A Note from Writer Andy Mientus
NOV 8, 2018
In the spring of 2008, a buddy of mine stopped a college house party cold when he announced casually that he’d be dead in four years. Alarmed, I pulled him aside and asked him if he was thinking of harming himself or hiding some illness or addiction. Calmly, he told me no, that we would all be dead, because the apocalypse was coming on December 21, 2012.
That fall, at my 22nd birthday party, I met Van Hughes in a bathtub as I went to make sure a friend was vomiting in the toilet rather than the bidet as instructed. (She failed the task.)
In the time between that spring college party and my birthday in the fall, my father died suddenly, and I dropped out of school to go on the road with a musical. I wasn’t making very much money, but it was just enough to afford my very worst behavior.
I know now that I was grieving, but at the time, I felt that I was making the most of the ticking time bomb I had inherited from generations past. Immediate pleasure was far more reliable than long-term goals because we could be gone at any moment. Friends and lovers seemed more appealing than family because you could always get more friends and lovers.
I put all of this anxiety and revelry into a collection of disparate scenes with some tuneless poems purely to have some place to put it. Not much remains from those messy first sketches except an idea that a story about youth and nightlife should be told with the music of youth and nightlife—not a theatrical approximation of those sounds, but the real thing. It wasn’t a revolutionary idea, but a return to form. In the Golden Age, you would hear “Hey There” in The Pajama Game onstage and then go home and hear it on the radio. When musicals were at the zenith of their popularity, there was no divide between “pop” and “show tunes.” I thought of the boy in the bathtub.
I Facebooked Van, who happened to know and sometimes write with a synth-pop band, Teen Commandments. They agreed to try writing a couple of songs. It was the first instance of inexplicable serendipity that has led us here, tonight, to you.

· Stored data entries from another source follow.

DFT results

According to DFT (r2SCAN), TaTiW6 [Cmmm] has a room-temperature resistivity of 5.9 μΩ·cm. According to HSEsol, MoPt2-type VPt2 [Immm] (-2.25% biaxial strain in the (010) plane) has a density of states within about 0.2 eV of the Fermi energy of 0.449 states/eV per atom, an average Fermi velocity of 7.078 10⁵ m/s, a strain energy per atom of 18.48 meV atom⁻¹ and a ⟨σ_∥⟩ (tension positive) of -10.31 GPa. At the r²SCAN-L level, Re3Ga [Fm-3m] shows an enthalpy of formation of 0.21 eV atom⁻¹. At the hybrid DFT (HSE06) level, ZnCN2 [I-42d] (at 2 GPa) shows a computed bandgap of 4.93 eV. In the lab, ZnCN2 (I-42d) at ambient pressure shows a band gap of 4.32 eV (indirect gap). According to DFT (PBEsol), K2ZrF6 [P-31m] has a compression modulus of 31 GPa. According to SG4, Mg2ScSn [P4/mmm] (+1.2% biaxial strain in the (001) plane) (remark: without LO-TO splitting) has a highest phonon wavenumber at q = 0 (without LO–TO splitting) of 270 cm⁻¹. According to r²SCAN+SOC, Y3S2 [R-3m] has a volume per atom of 24.3 Å³/atom. According to CHGNet 0.3.0 (machine-learned potential), VFe3 [Pm-3m] (+1% uniaxial strain along [111]) (remark: without LO-TO splitting) has a highest phonon wavenumber at q = 0 (without LO–TO splitting) of 246 cm⁻¹. According to DFT (PBEsol), AgAlSe2 [R-3m] (remark: without LO-TO splitting) has a highest phonon wavenumber at q = 0 (without LO–TO splitting) of 372 cm⁻¹. At the DFT (r2SCAN) level, Co2Al2Si [P-3m1] (-1% uniaxial strain along [0001]) shows a mean ε_trans of 0.198 %. According to HISS, Cs4CuAu2Ag [Pmm2] has a computed bandgap of 0.00 eV. At the DD-RSH-CAM level, N [C2221] (at 3 GPa) shows a computed smallest direct gap of 14.19 eV. Experimentally, N2 (Pa-3) has an optical gap of 8.5 eV (film, 6 K, VUV absorption). At the r²SCAN+D4 level, Ca6CuAu2Bi3 [Immm] (remark: doubtful: it includes the strain energy of another functional's geometry) shows a ΔH_mix relative to Ca2AuBi (Fm-3m) and Ca2CuBi (Fm-3m) of -0.008 meV atom⁻¹. At the DFT (r2SCAN) level, AlB2N3 [P63mc] (-1% biaxial strain in the (0001) plane) shows a volume per atom of 7.3 Å³/atom. According to DFT (r2SCAN), Cu2TeF6 [P-31m] has a harmonic mean of the directional hole effective masses of 2.058 m_0. According to PET-OMAD-S (machine-learned potential), InGa3AsN3 [Pm] has a longitudinal wave velocity of the polycrystalline aggregate of 5.543 km s⁻¹, a transverse sound velocity v_t of the polycrystalline aggregate of 2.898 km s⁻¹ and a θ_D from the mean sound velocity of 393.6 K. According to DFT (PBEsol), K3YNb2O8 [P-3m1] has a volume per atom of 17.4 Å³/atom. According to DFT (PBEsol), HfZrGe [P4/nmm] has a density of states within about 0.2 eV of the Fermi energy of 0.584 states/eV per atom, a Voigt–Reuss–Hill shear modulus of 61.00 GPa, a Hill-averaged Young's modulus of 158.1 GPa, a C11 of 165.6 GPa, a C12 of 122.1 GPa and a C13 of 76.69 GPa. At the r²SCAN+D3(BJ) level, NbSe2IBr [P-1] (remark: without LO-TO splitting) shows a highest phonon wavenumber at q = 0 (without LO–TO splitting) of 344 cm⁻¹. According to hybrid DFT (HSE06), C40 CrSi2 [P6222] (+4.5% uniaxial strain along [11-20]) has a computed smallest direct gap of 1.488 eV, a strain energy per atom of 27.47 meV atom⁻¹ and a uniaxial stress σ (positive in tension) of 16.36 GPa. Experimentally, unstrained CrSi2 (P6222) has a smallest direct gap of 0.67 eV (optical absorption). According to PET-OMAD-S (machine-learned potential), CsKS [P42/mmc] has a frequency of the lowest Γ-point optical mode (negative values denote imaginary frequencies) of 30.25 cm⁻¹. According to BLYP, HfCu4Au [F-43m] has an enthalpy of formation of -0.23 eV atom⁻¹. At the TM level, CoB [Pnma] (-1.5% biaxial strain in the (010) plane) shows a density of states within about 0.2 eV of the Fermi energy of 0.183 states/eV per atom, a strain energy per atom of 5.858 meV atom⁻¹ and a ⟨σ_∥⟩ (tension positive) of -8.461 GPa. At the r²SCAN+rVV10 level, Mg2Ni [C2/m] shows a volume per atom of 16.3 Å³/atom. When Mg2Ni (P6222) is measured, the volume is 17.25 Å³/atom (diffraction). According to PET-OMAD-S (machine-learned potential), CuIn3Sb2Te2 [P-4m2] has a volume per atom of 32.1 Å³/atom. According to hybrid DFT (HSE06), InAl2As2Sb [Pm] has a computed bandgap of 0.92 eV. According to DFT (r2SCAN), RbTaSI4 [C2] has an ε_s of 7.8. According to DFT (r2SCAN), Mg2CdZn2S5 [I-4m2] (+3% biaxial strain in the (001) plane) has a frequency of the lowest Γ-point optical mode (negative values denote imaginary frequencies) of 52.30 cm⁻¹, an average high-frequency dielectric constant of 4.721, a directionally averaged long-wavelength refractive index of 2.173 and a birefringence n_∥ − n_⊥ relative to the optic axis of -0.054. According to r²SCAN+D3(BJ)-ATM, BaSrAu4O4 [I-4m2] (remark: doubtful: the cell and its end members may not have kept one structure) has a ΔH_mix relative to BaAu2O2 (I41/amd) and SrAu2O2 (I41/amd) of 5.195 meV atom⁻¹. According to DFT (r2SCAN), Sc2Al3Ge [R-3m] has an enthalpy of formation of -0.54 eV atom⁻¹. According to SOGGA, BaSr2GaO [P4/mmm] (remark: without LO-TO splitting) has a highest phonon wavenumber at q = 0 (without LO–TO splitting) of 235 cm⁻¹. According to DFT (r2SCAN), Zr2InN [P63/mmc] (+2% biaxial strain in the (11-20) plane, other dimensions held) has a density of states within about 0.2 eV of the Fermi energy of 0.425 states/eV per atom, a strain energy per atom of 14.19 meV atom⁻¹ and a ⟨σ_∥⟩ (tension positive) of 6.127 GPa.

First-principles data

## rock salt CsH
HSE06@PBE results
computed lowest direct bandgap: 3.171 eV
measured: band gap 4.4 eV (at zero pressure)

## tetragonal PbSiGe<sub>2</sub> (space group P-4m2, no. 115)
DFT-PBEsol results
calculated density: 6.111 g/cm³
mean nearest-neighbour distance: 2.508 angstrom
unit-cell parameter a: 4.146 angstrom
unit-cell edge length c: 6.014 angstrom
⟨d⟩ from the Pb site to its 4 NNs: 2.681 angstrom

## ZnSiN2 (space group R3m), +1.5% biaxial strain in the (11-20) plane
PBEsol on HSE06 bands + spin-orbit coupling results
μ<sub>n</sub> (directional avg., T = 300 K): 707.6 cm²/Vs
mean mobility of electrons parallel to the strained plane at T = 300 K: 652.5 cm²/Vs
electron mobility μ<sub>e</sub> normal to the strain plane at 300 K: 817.6 cm²/Vs
μ<sub>p</sub> at 300 K (isotropic average): 59.70 cm²/Vs
μ<sub>h</sub> (strain-plane average, 300 K): 22.77 cm²/Vs
hole mobility μ<sub>h</sub> normal to the plane of strain at 300 K: 133.6 cm²/Vs

## half-Heusler TiPtSn
PET-OMat-S (machine-learned potential) results
direction-averaged lattice contribution to the thermal conductivity at 300 K: 17.82 W m-1 K-1
direction-averaged lattice contribution to the thermal conductivity at 300 K with every element isotopically pure: 18.35 W m-1 K-1

## hexagonal TiMoCu<sub>2</sub> (space group P-6m2, no. 187)
r²SCAN+rVV10 results
N(E) within ~0.2 eV of E<sub>F</sub>: 0.906 states/eV per atom

## hexagonal Ta<sub>2</sub>NbN<sub>3</sub> (space group P-6m2, no. 187)
DFT-PBEsol results
unit-cell parameter a: 2.929 angstrom
unit-cell edge length c: 8.605 angstrom
calculated density: 12.91 g/cm³
mean nearest-neighbour distance: 2.215 angstrom

## zinc blende ZnSe, +2% equibiaxial strain in (111), other strain components zero
DFT-PBE results
computed lowest direct bandgap: 0.892 eV
measured: unstrained ZnSe (F-43m): band gap 2.58 eV (298 K)

## ZB GaAs
DFT-PBEsol results
shear modulus (VRH average): 43.01 GPa
isotropic Young's modulus in the Voigt–Reuss–Hill (VRH) scheme: 107.2 GPa
elastic stiffness coefficient c<sub>11</sub>: 110.3 GPa
elastic stiffness coefficient c<sub>12</sub>: 50.43 GPa
elastic stiffness coefficient c<sub>44</sub>: 54.83 GPa
measured: shear modulus 48.7 GPa, Young's modulus 117 GPa, C11 119 GPa (cubic, 298 K), C12 53.2 GPa, C44 59.5 GPa (zinc blende, single crystal, 300 K)

## breithauptite (NiSb) (space group P6<sub>3</sub>/mmc, no. 194)
DFT-PBE results
N(E) within ~0.2 eV of E<sub>F</sub>: 0.502 states/eV per atom

## hexagonal Nb<sub>2</sub>BAs (space group P6<sub>3</sub>/mmc, no. 194)
PET-OMAD-S (machine-learned potential) results
formation energy from the elements: -0.74 eV/atom

## wurtzite AlN
DFT-PBEsol results
elastic stiffness coefficient c<sub>33</sub>: 355.7 GPa
elastic stiffness coefficient c<sub>44</sub>: 111.9 GPa
Poisson's ratio (Voigt–Reuss–Hill average): 0.253
longitudinal wave speed c<sub>L</sub> in a polycrystal: 10.55 km s⁻¹
v<sub>t</sub> (polycrystal): 6.067 km s⁻¹
Debye temperature derived from elastic moduli: 917.3 K
measured: C33 390 GPa, C44 118 GPa, Poisson's ratio 0.24 (ceramic, 298 K, hot-pressed), longitudinal speed of sound 10.92 km/s (single crystal, average of measured single-crystal elastic constants), transverse speed of sound 6.4 km/s (from the single-crystal elastic constants), Debye temperature 962 K (wurtzite, for T < 300 K)

## AuCu3-type LaPd<sub>3</sub>
PET-OMAD-S (machine-learned potential) results
shear modulus (VRH average): 114.4 GPa
isotropic Young's modulus in the Voigt–Reuss–Hill (VRH) scheme: 295.3 GPa
elastic stiffness coefficient c<sub>11</sub>: 309.7 GPa
elastic stiffness coefficient c<sub>12</sub>: 197.5 GPa
elastic stiffness coefficient c<sub>44</sub>: 183.7 GPa
Poisson's ratio (Voigt–Reuss–Hill average): 0.290

## tetragonal Sn<sub>2</sub>GeSi (space group P-4m2, no. 115), uniaxially strained by +3% along [001], zero transverse strain
DFT (r2SCAN) results
mean nearest-neighbour distance: 2.646 angstrom
distance from germanium to the closest atom in its first coordination shell: 2.670 angstrom
maximum first-shell bond length around germanium: 2.670 angstrom

## tetragonal LaOCl (space group P4/nmm, no. 129)
PBEsol+D3 results
remark: doubtful
m<sub>h</sub>* (harmonic average over directions): 1.496 m_0

## tetragonal ScInAl<sub>2</sub>N<sub>4</sub> (space group P4mm, no. 99)
SevenNet-l3i5+D3(BJ) (machine-learned potential) results
volume: 10.3 A^3/atom

## zinc blende AlP
PET-OMat-S (machine-learned potential) results
volume: 20.9 A^3/atom

## rock salt LiF, at p = 3 GPa
PBE+D3 results
volume: 7.8 A^3/atom
measured: LiF (Fm-3m) at ambient pressure: volume 8.17 Å³/atom (diffraction)

## 3R-CuGaO<sub>2</sub>, at p = 5 GPa
DFT-PBEsol results
remark: without LO-TO splitting
highest phonon wavenumber at q = 0 (without LO–TO splitting): 730 1/cm
measured: CuGaO2 (rhombohedral delafossite, R-3m) at ambient pressure: highest zone-centre phonon 729 cm⁻¹ (Raman spectroscopy)

## zinc blende CdSe (space group F-43m, no. 216)
DFT-PBE results
m<sub>h</sub>* (harmonic average over directions): 0.134 m_0
shear modulus (VRH average): 15.00 GPa
isotropic Young's modulus in the Voigt–Reuss–Hill (VRH) scheme: 40.51 GPa
elastic stiffness coefficient c<sub>11</sub>: 56.62 GPa
elastic stiffness coefficient c<sub>12</sub>: 39.24 GPa
measured: CdSe (F-43m): Young's modulus 53 GPa (film, on GaSb (211)B substrate, nanoindentation); CdSe (P63mc): hole mass 0.6 m_e, shear modulus 15.3 GPa

## hexagonal CdTe
DFT-PBEsol results
computed bandgap: 0.68 eV
measured: CdTe (P63mc): band gap 1.47 eV (film, UV-Vis absorption)

## Ruddlesden-Popper Sr2TiO4 (space group I4/mmm), -1% uniaxial strain along [001]
DFT-PBEsol results
lowest optical phonon frequency at Γ (imaginary shown as negative): 114.6 1/cm
direction-averaged lattice contribution to the thermal conductivity at 300 K: 5.394 W m-1 K-1
lattice thermal conductivity κ<sub>⊥</sub> (normal to c) at 300 K: 5.631 W m-1 K-1
phonon thermal conductivity along the c-axis at 300 K: 4.921 W m-1 K-1
direction-averaged lattice contribution to the thermal conductivity at 300 K with every element isotopically pure: 5.410 W m-1 K-1
measured: Sr2TiO4 (I4/mmm): thermal conductivity 2.9 W/(m K) (film, 200 nm, along c, 295 K, time-domain thermoreflectance)

## cubic Cu<sub>4</sub>ICl<sub>3</sub> (space group P-43m, no. 215)
DFT-PBE results
m<sub>h</sub>* (harmonic average over directions): 0.683 m_0
shear modulus (VRH average): 11.62 GPa
isotropic Young's modulus in the Voigt–Reuss–Hill (VRH) scheme: 32.12 GPa
maximum phonon frequency at Γ (simulation cell): 207.4 1/cm
mixing energy relative to CuI and CuCl in the F-43m structure: 16.13 meV/atom
Poisson's ratio (Voigt–Reuss–Hill average): 0.382

## cubic Mg<sub>2</sub>Si (space group Fm-3m, no. 225), uniaxial [111] strain of -2.4%
DFT (r2SCAN) results
unit-cell parameter a: 6.295 angstrom
calculated density: 2.043 g/cm³
mean nearest-neighbour distance: 2.685 angstrom
distance from magnesium to the closest atom in its first coordination shell: 2.685 angstrom
maximum first-shell bond length around magnesium: 2.740 angstrom
average transverse strain: 0.417 %
measured: unstrained Mg2Si (cubic, Fm-3m): density 1.94 g/cm³ (298 K); unstrained Mg2Si (fluorite, Fm-3m): a = 6.39 Å (X-ray powder diffraction)

## B2 RuAl, at p = 12 GPa
DFT-PBE results
N(E) within ~0.2 eV of E<sub>F</sub>: 0.758 states/eV per atom
mean Fermi velocity ⟨v<sub>F</sub>⟩: 5.752 10⁵ m/s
MgS (magnesium sulfide) in R3m, rhombohedral | r2SCAN | S 3p orbital occupancy per atom 5.5 | occupied S 3p band center relative to the valence band maximum -1.30 eV
Ag3Au6Ge in P2_1/m, monoclinic | r2SCAN | Ge 4p orbital occupancy per atom 2.8 | Ge 4p-band center vs. E_F (occupied states) -4.01 eV
Mg2GeO4 (magnesium orthogermanate) in Fd-3m, cubic | r2SCAN | Ge 4s orbital occupancy per atom 0.5 | occupied Ge 4s band center relative to the valence band maximum -6.79 eV | Ge 4p orbital occupancy per atom 1.0 | occupied Ge 4p band center relative to the valence band maximum -3.80 eV | O 2p orbital occupancy per atom 5.3 | occupied O 2p band center relative to the valence band maximum -1.99 eV
SrMgAsF in P4/nmm, tetragonal | r2SCAN | As 4s orbital occupancy per atom 1.8 | occupied As 4s band center relative to the valence band maximum -9.70 eV | As 4p orbital occupancy per atom 5.0 | occupied As 4p band center relative to the valence band maximum -1.48 eV | F 2p orbital occupancy per atom 5.8 | occupied F 2p band center relative to the valence band maximum -5.58 eV
Li2PoBr6 in P-31m | r2SCAN+rVV10 | Po 6p orbital occupancy per atom 2.7 | Br 4p orbital occupancy per atom 5.4 | occupied Br 4p band center relative to the valence band maximum -1.30 eV
LaMoB4 in Pbam, orthorhombic | r2SCAN | La 5d orbital occupancy per atom 2.0 | occupied La 5d band center relative to the valence band maximum -3.41 eV | La 4f orbital occupancy per atom 0.2 | occupied La 4f band center relative to the valence band maximum -2.09 eV | Mo 4d orbital occupancy per atom 4.9 | occupied Mo 4d band center relative to the valence band maximum -2.71 eV
Ag9Ge2O8I in C2/m, monoclinic | r2SCAN | O 2p orbital occupancy per atom 5.1 | O 2p-band center vs. E_F (occupied states) -3.85 eV | I 5p orbital occupancy per atom 5.5 | I 5p-band center vs. E_F (occupied states) -1.92 eV
LaIr4Zn in P-6m2, hexagonal | r2SCAN | Zn 3d orbital occupancy per atom 9.9 | Zn 3d-band center vs. E_F (occupied states) -7.54 eV
C11H16Cl2N2OPdS in P-1, triclinic | r2SCAN+rVV10 | Cl 3p orbital occupancy per atom 5.5 | occupied Cl 3p band center relative to the valence band maximum -1.62 eV
YSc5 in Cm, monoclinic | r2SCAN | Y 4d orbital occupancy per atom 2.3 | Y 4d-band center vs. E_F (occupied states) -1.13 eV | Sc 3d orbital occupancy per atom 1.8 | Sc 3d-band center vs. E_F (occupied states) -0.93 eV
PdRh5Te8 in F-43m | r2SCAN | Pd 4d orbital occupancy per atom 9.3 | Pd 4d-band center vs. E_F (occupied states) -2.86 eV | Rh 4d orbital occupancy per atom 8.4 | Rh 4d-band center vs. E_F (occupied states) -2.58 eV | Te 5s orbital occupancy per atom 1.8 | Te 5s-band center vs. E_F (occupied states) -11.75 eV
C9H6N2S in P-1, triclinic | r2SCAN+rVV10 | S 3p orbital occupancy per atom 3.8 | occupied S 3p band center relative to the valence band maximum -3.36 eV
CaNi2RhGa4 in R-3m, rhombohedral | r2SCAN | Ni 3d orbital occupancy per atom 8.9 | Ni 3d-band center vs. E_F (occupied states) -1.97 eV | Rh 4d orbital occupancy per atom 8.4 | Rh 4d-band center vs. E_F (occupied states) -3.07 eV | Ga 4s orbital occupancy per atom 1.2 | Ga 4s-band center vs. E_F (occupied states) -6.71 eV
MnNi3Ga2 in P4/mmm, tetragonal | r2SCAN | Mn 3d orbital occupancy per atom 5.6 | Mn 3d-band center vs. E_F (occupied states) -2.96 eV | Ni 3d orbital occupancy per atom 8.9 | Ni 3d-band center vs. E_F (occupied states) -2.27 eV | Ga 4s orbital occupancy per atom 1.1 | Ga 4s-band center vs. E_F (occupied states) -7.76 eV
Ba2Au3ZnGe4 in P-4m2 | r2SCAN | Ge 4s orbital occupancy per atom 1.7 | Ge 4s-band center vs. E_F (occupied states) -8.27 eV | Ge 4p orbital occupancy per atom 3.3 | Ge 4p-band center vs. E_F (occupied states) -2.85 eV
Y5ScAg6 in Cmmm, orthorhombic | r2SCAN | Y 4d orbital occupancy per atom 2.2 | Y 4d-band center vs. E_F (occupied states) -1.92 eV | Sc 3d orbital occupancy per atom 1.7 | Sc 3d-band center vs. E_F (occupied states) -1.58 eV | Ag 4d orbital occupancy per atom 9.7 | Ag 4d-band center vs. E_F (occupied states) -5.24 eV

Thankfully, December 2012 came and went without incident, but I wish I could say I felt more optimistic about what lies ahead for us all. Since then, the Earth has gotten warmer, the phones have gotten smarter, the bombs reach further, and our politics have gotten uglier. But tonight, in this space where theater and nightlife mesh (more serendipity), we have a show for you.
In its creation over many years, Burn All Night has brought me inspiring friends and collaborators, newfound passion for what has always made this genre magical, and best of all, forgiveness and even affection for that younger, messier me. People make mistakes when they are scared. It’s not the end of the world.